Understand Entropy in One Chart
observablehq.comIn general, we consider data with high entropy to be less informative, and data with less entropy to be more informative.
This is exactly backwards, large entropy means large information content. If the circles are all red or all blue, then you need only one bit to distinguish between the two possibilities. If half of the circles are red and the other half blue, then you need one bit per circle to describe the circles.
This is just the classic problem of mixing technical terms (like information) and using dictionary definitions. Personally, I believe they intend to say the same thing as you. What they are trying to say is that the lower the entropy, the more similar to a Dirac function. In their mind, this means you know exactly what the distribution is and hence "informative". But, as you point out, that just means you already know everything which is the exact opposite of information. In the context of Wordle, guessing a word with 0 entropy would be a wasted guess as you would have all the previous words remaining. That is, guessing a word that has already been guessed. How informative!
Thanks for this. I was following along just fine until that last sentence, which caused me to think "nope, I guess I don't follow at all".
I struggle to understand entropy because it’s meaning seems to shift in subtle ways across disciplines (cryptography, thermodynamics, cs, etc) and I’m never quite sure if the which version I’m getting. Is there a basic definition of entropy that’s extended in different contexts?

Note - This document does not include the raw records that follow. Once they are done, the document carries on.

crystal & method & remark & dielectric constant κ (static) \\
\hline
melt-quenched amorphous Ta$_2$O$_5$-ZrO$_2$-La$_2$O$_3$ (molar ratio 37.4:47.3:15.3) & ML-r2SCAN & a learned potential made the glass & 21.5 \\
melt-quenched amorphous ZrO$_2$-La$_2$O$_3$-GeO$_2$ (molar ratio 59:28.2:12.8) & ML-r2SCAN & a learned potential made the glass & 22.8 \\
amorphous Al42Zr33Ta25 oxide & ML-r2SCAN & a learned potential made the glass & 15.9 \\
amorphous Ge39Zn35In26 oxide & ML-r2SCAN & a learned potential made the glass & 11.9 \\
amorphous Si77Al23 oxynitride with 85% N & ML-r2SCAN & a learned potential made the glass & 8.7 \\
amorphous Si81B19 oxynitride with 73% N & ML-r2SCAN & a learned potential made the glass & 6.93 \\
amorphous Ni68Ta26La6 oxide & ML-r2SCAN & a learned potential made the glass & 15.8 \\
melt-quenched amorphous NbON & ML-r2SCAN & a learned potential made the glass & 28.8 \\
amorphous Si95La5 oxynitride with 63% N & ML-r2SCAN & a learned potential made the glass & 8.0 \\
melt-quenched amorphous Sc$_2$O$_3$-In$_2$O$_3$-P$_2$O$_5$-La$_2$O$_3$ (molar ratio 63:15:11:11) & ML-r2SCAN & a learned potential made the glass & 17.8 \\
melt-quenched amorphous TeO$_{1.36}$N$_{0.43}$ & ML-r2SCAN & a learned potential made the glass & 22.9 \\
amorphous Zn56W22In15Sb7 oxide & ML-r2SCAN & a learned potential made the glass & 14.4 \\
melt-quenched amorphous In$_2$O$_3$-TiO$_2$-SiO$_2$ (molar ratio 49.3:34.3:16.4) & ML-r2SCAN & a learned potential made the glass & 16.9 \\
amorphous Ta51Ti28La21 oxide & ML-r2SCAN & a learned potential made the glass & 22.5 \\
melt-quenched amorphous Al$_{0.5}$Si$_{0.39}$Ti$_{0.11}$O$_{1.48}$N$_{0.18}$ & ML-r2SCAN & a learned potential made the glass & 7.8 \\
melt-quenched amorphous SiO$_2$-BaO-HfO$_2$ (molar ratio 76:18:6) & ML-r2SCAN & a learned potential made the glass & 6.65 \\
amorphous Si80P11Ba5Ta4 oxide & ML-r2SCAN & a learned potential made the glass & 4.71 \\
melt-quenched amorphous Ta$_2$O$_5$-Y$_2$O$_3$ (molar ratio 57:43) & ML-r2SCAN & a learned potential made the glass & 19.2 \\
melt-quenched amorphous Ti$_{73}$H$_{27}$ (ρ = 2.129 g/cm³) & ML-r2SCAN & a learned potential made the glass & 15.5 \\
melt-quenched amorphous SiO$_2$-HfO$_2$-TiO$_2$ (28 mol% HfO$_2$ and 21 mol% TiO$_2$, balance SiO$_2$) & ML-r2SCAN & a learned potential made the glass & 9.1 \\
melt-quenched amorphous Hf$_{0.82}$Y$_{0.18}$O$_{0.97}$N$_{0.62}$ & ML-r2SCAN & a learned potential made the glass & 23.1 \\
melt-quenched amorphous ZrO$_2$-SiO$_2$-La$_2$O$_3$ (molar ratio 52.6:42.1:5.3) & ML-r2SCAN & a learned potential made the glass & 13.9 \\
amorphous Sn39In35As26 oxide & ML-r2SCAN & a learned potential made the glass & 13.7 \\
amorphous Si62La27Zr11 oxide & ML-r2SCAN & a learned potential made the glass & 10.4 \\
melt-quenched amorphous As$_{30}$Si$_{70}$ & ML-r2SCAN & a learned potential made the glass & 13.6 \\
melt-quenched amorphous Ga$_2$O$_3$-doped La$_2$O$_3$ (24 mol% Ga$_2$O$_3$) & ML-r2SCAN & a learned potential made the glass & 23.0 \\
melt-quenched amorphous Al$_2$O$_3$-HfO$_2$-ZrO$_2$-Ta$_2$O$_5$ (molar ratio 21.3:42.7:24:12) & ML-r2SCAN & a learned potential made the glass & 16.6 \\
melt-quenched amorphous H$_{51}$N$_{22}$Ge$_{14}$O$_{13}$ (ρ = 2.040 g/cm³) & ML-r2SCAN & a learned potential made the glass & 5.80 \\
melt-quenched amorphous Ta$_{43}$N$_{36}$H$_{21}$ (ρ = 3.017 g/cm³) & ML-r2SCAN & a learned potential made the glass & 14.7 \\
amorphous B66La30Al4 oxide & ML-r2SCAN & a learned potential made the glass & 10.5 \\
amorphous La59N41 oxynitride with 47% N & ML-r2SCAN & a learned potential made the glass & 20.7 \\
melt-quenched amorphous Al$_2$O$_3$-ZrO$_2$-La$_2$O$_3$ (molar ratio 47.2:42.5:10.2) & ML-r2SCAN & a learned potential made the glass & 14.9 \\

Properties predicted by machine learning for materials that may not exist (not simulated directly):

Within an ML model of a dielectric-dependent hybrid+SOC, Ca0.5Pb0.5ZrO3/LaGaO3 on LaAlO3(001) (remark: this method failed a lab check) is found to have a conduction band lineup (LaGaO₃ measured from Ca₀.₅Pb₀.₅ZrO₃) of 0.23 eV.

Output of a DFT surrogate for possibly hypothetical materials (not calculations):

[ML-HSE06] NbCu3Te4 (P-43m), niobium-site nickel (Ni_Nb) (remark: further charges may be stable): (0/1−) CTL above the VBM = 0.5 eV
[ML-r²SCAN+rVV10 with HSE06 band edges] Sr5Zn6Si2As10 (P1), interstitial As (remark: further charges may be stable): (0/1−) CTL above the VBM = 0.4 eV
[ML-DD-RSH-CAM] stannite-type CdCu2GeTe4, tellurium-site nitrogen (N_Te) (remark: further charges may be stable): (0/1−) CTL above the VBM = 0.0 eV
[ML-r²SCAN with HSE06 band edges] palmierite-type V2Sr3O8, interstitial oxygen (O_i) (remark: further charges may be stable): (0/1−) CTL above the VBM = 3.1 eV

> My greatest concern was what to call it. I thought of calling it 'information,' but the word was overly used, so I decided to call it 'uncertainty.' When I discussed it with John von Neumann, he had a better idea. Von Neumann told me, 'You should call it entropy, for two reasons. In the first place your uncertainty function has been used in statistical mechanics under that name, so it already has a name. In the second place, and more important, no one really knows what entropy really is, so in a debate you will always have the advantage.' [1]

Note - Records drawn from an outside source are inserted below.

ML-r²SCAN, quasi-harmonic to first order predicts that Cu6ZnGa in P-6m2, #187 has an average linear CTE at 300 K (r2SCAN) of 17 ppm/°C.
ML-r²SCAN+rVV10, quasi-harmonic to first order predicts that Na2Cd3Al2F14 in I213, #199 has an average linear CTE at 300 K (r2SCAN) of 16 ppm/°C.
ML-r²SCAN, quasi-harmonic to first order gives HfNi4IrPt2 in Pmm2 an average linear CTE at 300 K (r2SCAN) of 10 ppm/°C.
ML-r²SCAN, quasi-harmonic to first order predicts that Mg2Si2Sb3P in C2 has an average linear CTE at 300 K (r2SCAN) of 5 ppm/°C.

Estimates, from a fitted model

# ML-estimated band gap [electron-volts]; ML-estimated formation energy [eV/atom]
Cs2RbGdI6 [P21/c]: 3.4, -1.72
Ba0.8Sr1.2ZnWO6: 3.6, -2.72
Cd0.94Zn0.06Te: 1.5, -0.51
cubic Ga6.3In0.7AlP8 [F-43m]: 2.3, -0.53
Li0.68Zn0.5Ge1.5Ga0.32N3: 3.4, -0.50
Ca0.25Sr0.75F2: 10.7, -4.22
AgScBaTe3: 1.1, -1.31
ZnBaGeSb4S10: 2.0, -0.66
KGa1.6Y0.4AgSe4: 1.9, -0.97
HgGdCsTe3: 1.8, -1.12
YSbO4: 4.3, -2.70
Pb3V2(WO4)4: 1.8, -2.04
PtSeS: 0.9, -0.38
K0.98H0.02NdO2: 5.0, -2.93
Eu3Bi4Se0.08S8.92: 1.1, -1.19
Ir3RuS8: 0.78, -0.52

| Formula | Method | Remark | Result |
|---|---|---|---|
| amorphous La0.7Ta0.3O1.8 on monolayer WS2 | ML-r2SCAN with hybrid band edges | a learned potential made the glass; this method failed a lab check | conduction band step from WS2 to La0.7Ta0.3O1.8 3.1 eV |
| TiGa3 on silicon(111) | ML-r2SCAN with HSE06 band edges | this method failed a lab check | electron Schottky barrier 0.4 eV |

# Predictions of a model fitted to DFT for possibly hypothetical materials (not calculations)

ML-LDA run on In2 Ir1 Rh1 Ru2 (R3m) finished: shear modulus = 80 GPa
ML-r2SCAN run on Cr2 O4 Sc1 (P31) finished: shear modulus = 85 GPa
ML-r2SCAN run on La2ZrPt5 (I4/mmm) finished: shear modulus = 41.9 GPa
ML-r2SCAN run on Cr1 Ge3 Hf3 Si2 (I4/mmm) finished: shear modulus = 93 GPa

| Compound | Symmetry | Method | Remark | Result |
|---|---|---|---|---|
| β-(Al0.375Ga0.625)2O3/β-(Al0.75In0.25)2O3 interface, coherently strained to (−201)-oriented β-AlIn0.25Ga0.75O3 | - | an ML model of a dielectric-dependent hybrid+SOC | this method failed a lab check | hole barrier from the first layer into the second -0.08 eV |
| Mg6AuCd6Sn12Se23 | P1 | ML-HSEsol | - | estimated band gap 0.49 eV |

| compound | symmetry | case | method | remark | result |
|---|---|---|---|---|---|
| a-Si-B-C (17 at.% B and 13 at.% C, balance Si, 2.531 g/cc) | - | - | ML-r2SCAN+rVV10 | a learned potential made the glass | formation energy 0.30 eV per atom |
| MnLaTeO₆ | P312 | - | ML-r2SCAN+U | - | bulk modulus K 136 GPa |
| Pb₂H₁₀Ti₂Ge₄N₂O₁₂ | P1̄ | (12̄0) slab, from the bulk band edges | ML-r2SCAN+rVV10 | - | ionization potential 5.85 eV |
| P₂S₃ | C2/m | - | ML-r2SCAN+rVV10 | - | ΔEf -0.10 eV per atom |
| In2TaPO6 | I4/m | - | ML-r2SCAN+U | without LO-TO splitting | maximum zone-center phonon frequency (no LO-TO splitting) 998 cm-1 |
| Al₅FeZr₃ | P3̄m1 | (112̄0) slab | ML-RPBE | - | ΔE_ads(CH₃) at the RPBE level 0.19 eV |
| AuFe₆V | R3̄m | (011̄5) slab | ML-DFT (r2SCAN) | - | vacuum work function 4.36 eV |
| BaCaBi3 | Pnna | - | ML-r2SCAN+rVV10 | - | ωp 2.70 eV |
| Ce₂TeSCl₂ | P2/c | (010) slab | ML-r2SCAN+D4 | - | ionization potential 4.61 eV |
| Pd₉ScTe₂ | P4/mmm | - | ML-DFT (r2SCAN) | - | intraband plasma energy at the r2SCAN level 3.07 eV |
| Bi2O(SO4)2 | P-1 | - | ML-DFT (r2SCAN) | - | average lattice thermal conductivity κL at room temperature without isotope scattering (Boltzmann transport equation, r2SCAN) 0.95 W/(m K) |
| Pt₃Ir₄RuCa₂ | P4̄m2 | - | ML-DFT (r2SCAN) | - | ωp 3.47 eV |
| Al₀.₂₅Ga₀.₇₅As₀.₆₈₇₅P₀.₃₁₂₅/InₓAl₁₋ₓP (x = 0.75) heterostructure, strained to GaAs (001) | - | - | ML-HSE06 + spin-orbit coupling | this method failed a lab check | Ec(In₀.₇₅Al₀.₂₅P) - Ec(Al₀.₂₅Ga₀.₇₅As₀.₆₈₇₅P₀.₃₁₂₅) -0.11 eV |
| Zn8GeSi7Sb16 | I-4 | (100) surface | ML-DFT (r2SCAN) | - | E_surf 0.69 J/m^2 |
| Zn₀.₈₇₅Cd₀.₁₂₅S₀.₃₇₅Se₀.₆₂₅/InₓAl₁₋ₓAs (x = 0.125) heterostructure, strained to Zn₀.₆₈₇₅Cd₀.₃₁₂₅Se (001) | - | - | ML-HSE06 + spin-orbit coupling | this method failed a lab check | Ev(Zn₀.₈₇₅Cd₀.₁₂₅S₀.₃₇₅Se₀.₆₂₅) - Ev(In₀.₁₂₅Al₀.₈₇₅As) -0.60 eV |
| CoPd2As6 | Pbca | (001) surface | ML-DFT (r2SCAN) | - | H adsorption energy (r2SCAN) -0.15 eV |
According to ML-r2SCAN+rVV10, amorphous Ge46P22B19Ti13 oxide (remark: a learned potential made the glass) has a formation energy of -2.21 eV/atom.

At the ML-r2SCAN+rVV10 level, non-crystalline In₂O₃-ZnO-GeO₂-Ga₂O₃ (31.9 mol% In₂O₃, 22.2 mol% GeO₂ and 6.9 mol% Ga₂O₃, balance ZnO) (remark: a learned potential made the glass) shows a formation energy of -1.75 eV/atom.

At the ML-r²SCAN level, a-W₇₁Zn₂₉ (remark: a learned potential made the glass) shows a formation energy of 0.42 eV/atom.

At the ML-r2SCAN+rVV10 level, non-crystalline MgO₀.₈₂N₀.₁₂ (remark: a learned potential made the glass) shows a formation energy of -2.45 eV/atom.

According to ML-r2SCAN+rVV10, non-crystalline SiO₂-HfO₂-Ta₂O₅ (27 mol% HfO₂ and 8.1 mol% Ta₂O₅, balance SiO₂) (remark: a learned potential made the glass) has a formation energy of -3.12 eV/atom.

At the ML-r2SCAN+rVV10 level, non-crystalline SnO₂-doped B₂O₃ (18.2 mol% SnO₂) (remark: a learned potential made the glass) shows a formation energy of -2.44 eV/atom.

According to ML-r2SCAN+rVV10, amorphous Si46Nb35P11Zn8 oxide (remark: a learned potential made the glass) has a formation energy of -2.76 eV/atom.

At the ML-r2SCAN+rVV10 level, non-crystalline Nb₀.₉₄Zr₀.₀₆O₀.₁₇N₁.₅₃ (remark: a learned potential made the glass) shows a formation energy of -1.41 eV/atom.

At the ML-r2SCAN+rVV10 level, amorphous Ir64W28Ge8 oxide (remark: a learned potential made the glass) shows a formation energy of -1.68 eV/atom.

At the ML-r2SCAN+rVV10 level, amorphous In5S78Se17 (remark: a learned potential made the glass) shows a formation energy of 0.04 eV/atom.

At the ML-r²SCAN level, a-Fe₈₂Hf₁₂Co₆ (remark: a learned potential made the glass) shows a formation energy of 0.06 eV/atom.

At the ML-r2SCAN+rVV10 level, non-crystalline Si₀.₁₉C₀.₆₇N₀.₁H₀.₀₄ (density 2.029 g/cm³) (remark: a learned potential made the glass) shows a formation energy of 0.33 eV/atom.

At the ML-r2SCAN+rVV10 level, amorphous Si57Al30Zr13 oxide (remark: a learned potential made the glass) shows a formation energy of -3.09 eV/atom.

According to ML-r2SCAN+rVV10, amorphous Fe57Y43 oxide (remark: a learned potential made the glass) has a formation energy of -2.95 eV/atom.

At the ML-r2SCAN+rVV10 level, non-crystalline Se₃₅Sb₃₃S₂₅Si₇ (remark: a learned potential made the glass) shows a formation energy of -0.27 eV/atom.

At the ML-r²SCAN level, a-Ni₄₇W₃₅P₁₁Ir₇ (remark: a learned potential made the glass) shows a formation energy of 0.01 eV/atom.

zircon dysprosium vanadate | ML-r²SCAN | hole mass 4 m₀
TmYO3 (#62) | ML-r2SCAN+rVV10, averaged at 300 K | ⟨m_h*⟩ 1.6 m₀
La10Al3Ag5Ir2O25 (#36) | ML-r2SCAN+rVV10 | hole mass 8 m₀
BaMgGeO4 (#11) | ML-r2SCAN+rVV10 | hole mass 3.2 m₀
CsK2InCl6 (R3) | ML-r2SCAN+rVV10 | hole mass 22 m₀
MnTiV4O14 (#2) | ML-r2SCAN+U | hole mass 9 m₀
Rb3Y2GaTe6 (#12) | ML-r2SCAN+rVV10 | hole mass 0.6 m₀
C9H6N6 (#2) | ML-r2SCAN+rVV10 | hole mass 5 m₀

[1] https://en.wikiquote.org/wiki/Claude_Elwood_Shannon#:~:text=...,'
There are so many types of entropy. Why not understand it in your domain and then backtrack the more general definition?
So I studied physics and know a fair bit of stat mech. I, like you, know that the entropy is the weighted log of the number of microstates of a system. Does this help me understand that? What are the different states/outcomes? What are the probabilities of being in a specific state? Also what equation are they using? I'm not sure what this is supposed to help me understand.

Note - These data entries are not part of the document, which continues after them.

Estimates, from a fitted model

For each compound: ML-estimated fundamental gap [electronvolts]; ML-estimated static dielectric constant; ML-estimated enthalpy of formation ΔH_f [eV per atom]; ML-estimated Debye temperature [K]; ML-estimated point of fusion [kelvins]
SnHf2P4 (Fd-3m), 0.44 26 -0.83 307 1682
ZnAlLa3Se7, 2.38 15 -1.80 234 1508
Ru0.7Sb0.3O1.97, 0.71 17 -1.22 545 1637
Fe3Ta7N19 (P6_3/m), 1.18 27 -0.64 450 1863
MoBi2Ta2Sr5O15, 2.31 59 -2.73 358 1846
Na2SrSiS4, 4.33 10 -1.56 298 1353
AlCs5Se4, 3.01 7.9 -1.40 116 1037
CdBa2TeS6 (I4/m), 2.16 13 -1.16 227 1143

| crystal | space group | system | theory | result |
|---|---|---|---|---|
| AuGaP2Se6 | P-31c | (10-11) surface | ML-r²SCAN+rVV10 | ionization potential (IP) 5.5 eV |
| La-Ir-In-Zn compound La4IrIn6Zn6 | Im-3m | - | ML-r²SCAN | formation energy -0.5 eV/atom |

HfVB3 (Cmcm) by ML-r²SCAN -> shear elastic modulus 241 GPa
PbNi4Br7(SeBr3) (P1) by ML-r²SCAN+U+rVV10 -> shear elastic modulus 12 GPa
B1 KH by ML-r²SCAN+rVV10 -> shear elastic modulus 11 GPa
MgCo2O3 (Imm2) by ML-r²SCAN+rVV10 -> shear elastic modulus 41 GPa
LiCrAsO (Pmma) by ML-r²SCAN -> shear elastic modulus 38 GPa
Ga3O7F2 (Amm2) by ML-PBEsol -> shear elastic modulus 48 GPa
InSi15(PdN2)8N16 (P1) by ML-r²SCAN -> shear elastic modulus 95 GPa
Y2Sc2C3 (C2/m) by ML-r²SCAN -> shear elastic modulus 62 GPa
Y5Co (P4/mmm) by ML-r²SCAN -> shear elastic modulus 29 GPa
Mo2Pt9Cu (P4/mmm) by ML-r²SCAN -> shear elastic modulus 96 GPa
La3MgInSe7 (P21) by ML-r²SCAN -> shear elastic modulus 25 GPa
Li3NV4Rh5Ge5 (Imm2) by ML-r²SCAN+rVV10 -> shear elastic modulus 84 GPa
Ti2Se2C (P-3m1) by ML-r²SCAN -> shear elastic modulus 28 GPa
ScRh3P (Pm-3m) by ML-r²SCAN -> shear elastic modulus 57 GPa
Mn3FeTiN4 (P-42c) by ML-r²SCAN -> shear elastic modulus 66 GPa
NdNi2Ge2 (I4/mmm) by ML-r²SCAN -> shear elastic modulus 56 GPa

Also the entropy you calculate depends on what you know about the system in question...
That function is simply -xlog(x)-(1-x)log(1-x) where the logs are in base 2. In general, entropy is E[-log(P(X))] for any random variable. Microstates and such are a physics/chemistry centric application and the namesake but mentioning states is never done from an information theory perspective.
Wonderful. Cool to see it on observable as well.